INCORPORATION OF THE CLAUSES
  1. This Data Processing Addendum incorporates the Clauses which are deemed to be amended to the extent necessary so they operate:
    1. necessary so they operate: for transfers made by the data exporter to the data importer, to the extent that UK Data Protection Laws apply to the data exporter’s processing when making that transfer; and
    2. to provide appropriate safeguards for the transfers in accordance with Articles 46 of the UK GDPR Laws.
  2. The amendments required include the following amendments (without limitation):
    1. References to the “Clauses” means this Data Processing Addendum as it incorporates the Clauses.
    2. Clause 6 Description of the transfer(s) is replaced with:

      “The details of the transfers(s) and in particular the categories of personal data that are transferred and the purpose(s) for which they are transferred) are those specified in Annex I.B where UK Data Protection Laws apply to the data exporter’s processing when making that transfer.”

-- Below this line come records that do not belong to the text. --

Relaxed structures: Zr6GeSb2

One point defect at a time was put into Zr6GeSb2: Sb vacancy; Zr-on-Sb antisite. The perfect cell has 27 atoms. Its lattice was held, and the atoms relaxed.

Zr6GeSb2 (P31m), relaxed in r2SCAN:
{"group": "P31m", "cell": {"a": 7.587, "c": 3.957}, "sites": [["Ge", "1a", 0, 0, 0.9996], ["Sb", "2b", "1/3", "2/3", 0.5002], ["Zr", "3c", 0, 0.3994, 0.0003], ["Zr", "3c", 0, 0.7551, 0.4996]]}

Zr6GeSb2 (P31m), relaxed in PBEsol:
{"group": "P31m", "cell": {"a": 7.521, "c": 3.904}, "sites": [["Ge", "1a", 0, 0, 0.0003], ["Sb", "2b", "1/3", "2/3", 0.4998], ["Zr", "3c", 0, 0.2458, 0.5003], ["Zr", "3c", 0, 0.6005, 0.9997]]}

A neutral Sb vacancy in Zr6GeSb2 (P31m), 27-atom cell, relaxed in r2SCAN:
{"group": "R3", "cell": {"a": 13.141, "c": 11.87}, "sites": [["Ge", "9b", 0.0028, 0.339, 0.6665], ["Sb", "3a", 0, 0, 0.4989], ["Sb", "3a", 0, 0, 0.8362], ["Sb", "9b", 0.0024, 0.6684, 0.8332], ["Zr", "9b", 0.0677, 0.8646, 0.3375], ["Zr", "9b", 0.0677, 0.8633, 0.9951], ["Zr", "9b", 0.0688, 0.8661, 0.6675], ["Zr", "9b", 0.1622, 0.415, 0.4973], ["Zr", "9b", 0.1627, 0.4138, 0.1688], ["Zr", "9b", 0.1744, 0.435, 0.8335]]}

A neutral Sb vacancy in Zr6GeSb2 (P31m), 27-atom cell, relaxed in PBEsol:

    3. References to “Regulation (EU) 2016/679” or “that Regulation” are replaced by “UK Data Protection Laws” and references to specific Article(s) of “Regulation (EU) 2016/679” are replaced with the equivalent Article or Section of UK Data Protection Laws.
    4. References to Regulation (EU) 2018/1725 are removed.
    5. References to the “Union”, “EU” and “EU Member State” are all replaced with the “UK”.
    6. Clause 13(a) and Part C of Annex II are not used; the “competent supervisory authority” is the Information Commissioner.
    7. Clause 17 is replaced to state “These Clauses are governed by the laws of England and Wales”.
    8. Clause 18 is replaced to state:

      “Any dispute arising from these Clauses shall be resolved by the courts of England and Wales. A data subject may also bring legal proceedings against the data exporter and/or data importer before the courts of any country in the UK. The Parties agree to submit themselves to the jurisdiction of such courts.”

    9. The footnotes to the Clauses do not form part of the Addendum.
AMENDMENTS TO THIS DATA PROCESSING ADDENDUM
  1. The Parties may amend this Data Processing Addendum provided it maintains the appropriate safeguards required by Art 46 UK GDPR for the relevant transfer by incorporating the Clauses and making changes to them in accordance with Section 7 above.

IN WITNESS WHEREOF, this Data Processing Addendum is entered into and becomes a binding part of the BulkSMS Standard Terms and Conditions with effect from the date first set out above.

By signing we agree to be bound by the UK Data Processing Addendum to the EU Commission Standard Contractual Clauses contained in the EU Data Processing Addendum.